If you look at my original post, you'll notice a bunch of dates have been changed. When I recreated my timeline, I thought June was the last month this semester. I received my biweekly phone call from my mentor and guess what? My semester ends in May. Furthermore, I need to submit everything for grading early in the month so I have time to fix anything that needs fixing. All I can say is... yikes!
With so little time left, I really have to try to speed up this process a bit. But I also need to maintain this blog to give me reference points for my project documentation later. So here goes - a recap of what I have encountered thus far in my project.
In my original timeline, I allotted one month to design the SQL tables. I thought, 'hey, I administer a database every day and know a lot of this SQL stuff pretty darned well.' Apparently, I didn't know it as well as I thought.

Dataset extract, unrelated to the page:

Calculated properties

At the transition-state theory on optB88-vdW//r²SCAN+rVV10 (no better than guessing on published processes) level, the initial uptake of (benzene)(1,3-cyclohexadiene)ruthenium with no inhibitor on pristine Ru(0001) compared to a-Ta₂O₅ with a surface OH density of 4.7 per nm² (gas-phase precursor at a pressure of 10 Pa) (remark: r2SCAN+rVV10 missed its lab check on sticking probabilities; first steps on ideal surfaces, not a film's selectivity; one patch of a glass that a learned potential made; the limits are for a further step that takes 1 s or no time; the slab has a lower form; this approach missed its lab check on selectivity; uptake on Ru(0001) may be too high; uptake on Ta2O5 may be too low) shows a lower bound on log10(r_uptake on Ru(0001) / r_uptake on Ta₂O₅) at 150 °C of 0.0, a lower bound on log10(r_uptake on Ru(0001) / r_uptake on Ta₂O₅) at 250 °C of 0.0, a lower bound on log10(r_uptake on Ru(0001) / r_uptake on Ta₂O₅) at 350 °C of 0.1, an upper bound of log_10(r_Ru(0001)/r_Ta₂O₅), r = uptake rate, at 150 °C of 9.0, an upper bound of log_10(r_Ru(0001)/r_Ta₂O₅), r = uptake rate, at 250 °C of 10.9 and an upper bound of log_10(r_Ru(0001)/r_Ta₂O₅), r = uptake rate, at 350 °C of 12.2.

To begin with, though I had a general idea of how the different tables would work together, I didn't realize how hard it was going to be to deal with multiplicity. One-to-one relationships were very easy to code but one-to-many relationships proved much more difficult. I finally realized that the best way (perhaps the only way?) to set up these relationships was to create a separate table for anything that would be used more than once and have it reference the original piece. To clarify this, let me use an example from my project:
A recipe is composed of a number of things. I've opted to store a lot of metadata in the form of parameters for the purposes of sorting, storing, and retrieval. I've then divided the recipe into two pieces of indeterminate length, instructions and ingredients. Since I don't know how many instructions or ingredients will be in a recipe, I was stuck with figuring out a way to handle the one-to-many relationship. In my mind, I was thinking that a recipe contains a bunch of these things so somehow it had to be able to reference any number of them. It turned out that I was thinking about it the wrong way and I really needed a number of, say ingredients, that would all reference the one recipe.
Once I understood how to handle these relationships, I moved on to another topic - data validation. I wanted a number of elements to be selected from controlled but extensible lists. A good example of this is the ethnicity of a given recipe. I figure users are going to want to have the option of looking up recipes by their ethnicity - maybe they feel like Mexican tonight or something. While I may be able to think of a lot of ethnicities (Chinese, American, Italian, etc), I don't want to try to create a giant list with every possible ethnicity. And a list of that size would be unmanageable. So instead I wanted to create a few to get the user started but then allow the user to extend that list.
Ethnicity isn't the only category I want to be extensible. I want users to be able to pick out recipes based on ingredients. Since I've divided ingredients into counts, measures, and other factors, I needed a way to create an ongoing, non-duplicated record of foods in recipes.
To be very valuable with regard to sorting and searching, these lists have to be controlled. After much internal debate, I decided to create individual tables for each of these things. The tables only have a single value, the primary key representing the ethnicity, foodstuff, etc. And I'll use these tables as foreign keys for their parent tables so the limitation is enforced at the lowest possible level, the database.
There were a number of validation lists that won't be able to support expansion as their contents will map to GUI fields and other contexts. To be consistent with my validations, I created these the same way as the extensible lists - tables acting as foreign keys to their parent tables.
I created all my tables in an Entity Relation Model (ERM) using MySQL workbench (an amazing free table design program!) which enabled me to forward engineer and create the database directly from the ERM.
Perhaps I should back up a bit. Unfortunately, this is my first time ever using MySQL - I use MS SQL 2000 at work - so I don't really know that much about how to properly configure MySQL. It ended up taking days of work, perhaps even weeks, just to get the database to 1- run, 2- let me connect to it, and 3- let me make changes to its structure. That was valuable time right down the toilet. I finally figured out how to run the server as a localhost and how to get the rest of MySQL workbench to talk to it, but to be honest, I'm not sure I could recreate that success without some serious further study.
Having sorted out all the server configurations, I tried to use the forward engineering capability of the workbench. Unfortunately, a bunch of my foreign keys refused to work! It turns out that in MySQL, when using the INNODB engine, each foreign key relationship has to be given a name. I'm not sure what the name is for, since I don't think it shows up in any dialect of SQL, but apparently these names also have to be unique. Foolish me, I named all of the foreign key relationships after their foreign key fields. I lost another chunk of time on this because the error MySQL gives doesn't tell you this at all. It gives an error number that could refer to any number of things. So figure in a few more annoying days trying to find out what the error meant and how to resolve it.
Once I got the tables about how I wanted them, I set forth to create views to easily and automatically pull out shopping lists. Since my database is increasingly normalized, this turned into a monumental task as well. I'm actually not certain they work yet because it's too time-consuming to create records for a few recipes. At least, until the program is finished...
That commentary covers January and February, two months that turned out to be WAY to short for what I needed to accomplish. On the plus side, the data store is 1/4 to 1/3 of my total project (assuming each component is equal in time and difficulty) so I already have a deliverable to show for my efforts.